__Task to complete__.
The lines to be extracted run from the start of the listing through the line containing "mode 317 cm-1"; copy them exactly and nothing else.

__Available records__.
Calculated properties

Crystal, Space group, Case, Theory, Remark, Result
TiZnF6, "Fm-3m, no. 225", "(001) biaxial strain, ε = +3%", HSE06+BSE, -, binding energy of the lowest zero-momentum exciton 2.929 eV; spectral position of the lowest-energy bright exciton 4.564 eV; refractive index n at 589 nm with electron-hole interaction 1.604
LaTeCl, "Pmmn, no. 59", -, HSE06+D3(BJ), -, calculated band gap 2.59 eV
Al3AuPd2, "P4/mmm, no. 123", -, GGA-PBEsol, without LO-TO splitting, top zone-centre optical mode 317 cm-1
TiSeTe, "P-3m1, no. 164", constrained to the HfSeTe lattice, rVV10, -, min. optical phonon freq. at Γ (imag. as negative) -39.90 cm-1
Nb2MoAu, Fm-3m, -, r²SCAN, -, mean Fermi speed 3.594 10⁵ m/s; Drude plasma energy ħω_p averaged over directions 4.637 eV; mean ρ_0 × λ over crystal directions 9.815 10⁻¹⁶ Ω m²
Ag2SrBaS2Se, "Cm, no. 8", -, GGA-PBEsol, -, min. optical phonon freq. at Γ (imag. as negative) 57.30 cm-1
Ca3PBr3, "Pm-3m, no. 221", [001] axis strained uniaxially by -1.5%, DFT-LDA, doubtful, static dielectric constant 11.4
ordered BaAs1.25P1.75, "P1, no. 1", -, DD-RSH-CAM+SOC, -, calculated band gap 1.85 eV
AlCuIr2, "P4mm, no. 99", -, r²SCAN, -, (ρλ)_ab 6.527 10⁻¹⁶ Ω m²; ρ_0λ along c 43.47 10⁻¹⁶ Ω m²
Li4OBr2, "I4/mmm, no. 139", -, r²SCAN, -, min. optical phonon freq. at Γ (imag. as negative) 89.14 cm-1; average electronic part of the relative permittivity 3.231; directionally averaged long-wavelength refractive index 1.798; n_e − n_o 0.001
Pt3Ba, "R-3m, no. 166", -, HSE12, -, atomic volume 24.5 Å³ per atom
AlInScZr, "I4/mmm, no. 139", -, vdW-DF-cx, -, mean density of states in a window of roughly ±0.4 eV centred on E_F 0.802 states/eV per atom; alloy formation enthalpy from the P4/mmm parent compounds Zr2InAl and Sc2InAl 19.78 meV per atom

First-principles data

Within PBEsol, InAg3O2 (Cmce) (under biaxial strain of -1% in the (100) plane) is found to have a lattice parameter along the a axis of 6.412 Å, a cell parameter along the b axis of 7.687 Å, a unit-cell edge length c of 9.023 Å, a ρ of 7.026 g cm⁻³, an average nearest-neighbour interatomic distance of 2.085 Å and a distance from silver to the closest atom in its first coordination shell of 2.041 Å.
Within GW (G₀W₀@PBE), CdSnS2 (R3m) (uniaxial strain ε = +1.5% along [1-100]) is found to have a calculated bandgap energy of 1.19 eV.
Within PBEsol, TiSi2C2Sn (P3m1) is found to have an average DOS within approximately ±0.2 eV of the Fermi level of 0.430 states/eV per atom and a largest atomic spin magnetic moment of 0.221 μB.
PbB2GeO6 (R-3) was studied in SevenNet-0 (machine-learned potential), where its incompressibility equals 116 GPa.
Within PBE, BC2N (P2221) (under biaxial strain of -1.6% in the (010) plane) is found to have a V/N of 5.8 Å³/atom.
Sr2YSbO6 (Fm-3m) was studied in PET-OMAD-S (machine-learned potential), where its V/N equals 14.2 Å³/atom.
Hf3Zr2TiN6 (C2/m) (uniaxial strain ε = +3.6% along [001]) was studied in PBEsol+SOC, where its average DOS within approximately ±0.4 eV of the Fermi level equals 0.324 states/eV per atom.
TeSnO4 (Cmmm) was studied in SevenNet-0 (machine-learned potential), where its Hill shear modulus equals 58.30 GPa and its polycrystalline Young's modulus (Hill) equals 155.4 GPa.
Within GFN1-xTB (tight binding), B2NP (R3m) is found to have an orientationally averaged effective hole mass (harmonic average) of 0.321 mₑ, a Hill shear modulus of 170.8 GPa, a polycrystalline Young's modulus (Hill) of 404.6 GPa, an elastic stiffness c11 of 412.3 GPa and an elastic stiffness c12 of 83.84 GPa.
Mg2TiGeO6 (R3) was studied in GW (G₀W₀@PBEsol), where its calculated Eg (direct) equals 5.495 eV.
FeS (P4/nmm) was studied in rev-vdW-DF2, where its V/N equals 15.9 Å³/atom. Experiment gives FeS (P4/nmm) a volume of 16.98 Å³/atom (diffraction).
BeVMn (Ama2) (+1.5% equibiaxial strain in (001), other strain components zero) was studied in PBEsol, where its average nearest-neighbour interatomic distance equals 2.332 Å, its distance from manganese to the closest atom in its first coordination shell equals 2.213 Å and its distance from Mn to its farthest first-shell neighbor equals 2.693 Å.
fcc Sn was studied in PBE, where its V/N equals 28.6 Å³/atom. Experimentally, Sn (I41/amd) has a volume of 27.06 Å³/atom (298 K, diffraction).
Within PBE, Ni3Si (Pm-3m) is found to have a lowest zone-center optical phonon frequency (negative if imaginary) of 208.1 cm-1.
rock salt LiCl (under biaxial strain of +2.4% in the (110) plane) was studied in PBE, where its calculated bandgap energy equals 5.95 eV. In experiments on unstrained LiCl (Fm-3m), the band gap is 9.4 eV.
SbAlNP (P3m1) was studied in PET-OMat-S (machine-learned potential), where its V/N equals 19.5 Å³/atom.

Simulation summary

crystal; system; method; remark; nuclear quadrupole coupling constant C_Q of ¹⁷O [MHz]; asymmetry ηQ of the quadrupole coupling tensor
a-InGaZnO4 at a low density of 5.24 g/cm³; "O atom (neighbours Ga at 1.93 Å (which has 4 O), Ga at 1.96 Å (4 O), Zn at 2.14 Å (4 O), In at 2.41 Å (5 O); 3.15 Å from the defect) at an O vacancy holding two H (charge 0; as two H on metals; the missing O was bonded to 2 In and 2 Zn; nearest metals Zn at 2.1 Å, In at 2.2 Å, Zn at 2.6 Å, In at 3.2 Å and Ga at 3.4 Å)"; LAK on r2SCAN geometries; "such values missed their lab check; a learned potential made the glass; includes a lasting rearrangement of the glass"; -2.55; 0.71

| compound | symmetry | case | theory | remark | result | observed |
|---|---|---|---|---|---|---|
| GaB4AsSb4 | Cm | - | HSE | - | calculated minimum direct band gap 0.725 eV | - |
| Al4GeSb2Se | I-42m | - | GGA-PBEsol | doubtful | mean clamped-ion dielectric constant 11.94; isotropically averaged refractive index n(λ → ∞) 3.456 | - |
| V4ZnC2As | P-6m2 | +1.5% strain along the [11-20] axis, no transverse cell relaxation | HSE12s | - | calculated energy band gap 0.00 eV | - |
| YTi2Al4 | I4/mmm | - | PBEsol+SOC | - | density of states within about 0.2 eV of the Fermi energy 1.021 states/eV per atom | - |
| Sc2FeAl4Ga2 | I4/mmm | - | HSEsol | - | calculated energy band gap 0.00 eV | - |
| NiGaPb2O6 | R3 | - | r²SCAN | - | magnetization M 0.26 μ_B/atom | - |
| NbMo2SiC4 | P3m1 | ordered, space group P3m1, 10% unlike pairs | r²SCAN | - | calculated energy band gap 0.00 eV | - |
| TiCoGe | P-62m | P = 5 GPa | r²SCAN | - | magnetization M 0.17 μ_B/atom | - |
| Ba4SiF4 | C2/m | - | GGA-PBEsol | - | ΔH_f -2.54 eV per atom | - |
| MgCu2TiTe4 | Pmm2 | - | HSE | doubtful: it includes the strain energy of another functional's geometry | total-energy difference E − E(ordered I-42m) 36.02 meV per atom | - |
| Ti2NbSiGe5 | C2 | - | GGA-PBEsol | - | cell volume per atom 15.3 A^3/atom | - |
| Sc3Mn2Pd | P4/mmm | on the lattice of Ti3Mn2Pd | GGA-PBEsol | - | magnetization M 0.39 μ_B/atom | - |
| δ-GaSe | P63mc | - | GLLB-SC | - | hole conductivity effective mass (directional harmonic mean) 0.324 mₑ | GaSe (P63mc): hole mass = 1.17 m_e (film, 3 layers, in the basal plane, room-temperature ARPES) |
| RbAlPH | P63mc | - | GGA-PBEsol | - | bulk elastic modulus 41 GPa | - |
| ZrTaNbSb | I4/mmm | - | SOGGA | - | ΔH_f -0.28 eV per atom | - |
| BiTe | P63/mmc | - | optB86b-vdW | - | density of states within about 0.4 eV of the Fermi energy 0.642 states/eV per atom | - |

__Expected answer__.
Calculated properties

Crystal, Space group, Case, Theory, Remark, Result
TiZnF6, "Fm-3m, no. 225", "(001) biaxial strain, ε = +3%", HSE06+BSE, -, binding energy of the lowest zero-momentum exciton 2.929 eV; spectral position of the lowest-energy bright exciton 4.564 eV; refractive index n at 589 nm with electron-hole interaction 1.604
LaTeCl, "Pmmn, no. 59", -, HSE06+D3(BJ), -, calculated band gap 2.59 eV
Al3AuPd2, "P4/mmm, no. 123", -, GGA-PBEsol, without LO-TO splitting, top zone-centre optical mode 317 cm-1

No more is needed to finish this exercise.